“Our office is in charge of the administration of the Prime Minister’s Department” explained Minister of State Assisting the Prime Minister, Arnold Marsipal. He was being modest.His office is often in the front line dealing swiftly with problems, implementing decisions and negotiating political settlements.
The Minister is responsible for four constitutional offices, that of Auditor General, Electoral Commission, Boundaries Commission and Ombudsman. He is member of three committees, Infrastructure, Law and Order and Administration. By virtue of recently being appointed Justice Minister he is also a member of the National Security Council.
The Prime Minister delegates responsibility to his Minister of State requiring him to deal with protocol and Foreign Affairs. This has brought Arnold Marsipal into heavy involvement with the South Pacific Forum and with APEC (Asian Pacific Economic Community). On the home front he is looking after the rehabilitation of Bougainville.
The Minister deals with grievances against the government from Papua New Guinea citizens. It may mean dealing with irate leaders of a student demonstration surging outside the building. It may mean calming landowners, angry and frustrated by delays in what they see as rightful compensation. It involves being able to talk in common terms with many different people. It requires tact and high level public relations, especially when dealing with other government departments or ministries. The Minister is ably assisted by a staff of eight including First Secretary, Seri Hegame, who has been a principal political advisor since Independence.
Arnold Marsipal is also Deputy Parliamentary leader of Pangu Party, Member of Parliament representing the Islands and a member of the Manus Lapan Assembly. He does not find conflict in these roles. “At Independence we had one goal, to be united. Pangu stands for Papua and New Guinea Unite. It is there to serve the people. So am I. I am not interested in a struggle for power. When I discuss matters with the Prime Minister, I address him as a brother, as a citizen, and discuss issues openly and honestly.”

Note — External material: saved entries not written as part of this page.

Calculated properties

cubic Fr$_2$TlScCl$_6$ (Fm-3m, no. 225) by PET-MAD-S 1.6+D3(BJ) (machine-learned potential) -> bulk modulus K 22 GPa
trigonal MgCdZn$_4$S$_6$ (P3m1, no. 156) by TASK -> electron effective mass 0.27 m_e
DFT results

Calculations on the MgLaNi2Si2(11-20) surface in P-3m1, trigonal (4.1 Å thin film) with PBEsol yield an electron work function of 3.73 eV.
Calculations on the HfNbCSn(11-20) surface in P-3m1, trigonal (8.2 Å thin film) with r2SCAN yield an electron work function of 3.80 eV.
With HSE12, we obtain for the ZrMnP(010) surface in Pnma, orthorhombic (7.2 Å thin film) (remark: doubtful) an electron work function of 3.83 eV.
Calculations on the RuCo6(10-11) surface in R-3, rhombohedral (8.3 Å thin film) with PBEsol yield an electron work function of 4.50 eV.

One of Arnold Marsipal’s most trying jobs has been Chair of the Implementation Committee. It looks at all the projects over the last twenty years and asks why they have not been completed. “You can imagine it requires skills and professional officers to sort things out. It really needs a separate division. It gets so complicated. But it does leave the Prime Minister free to deal with policy and with forward planning.”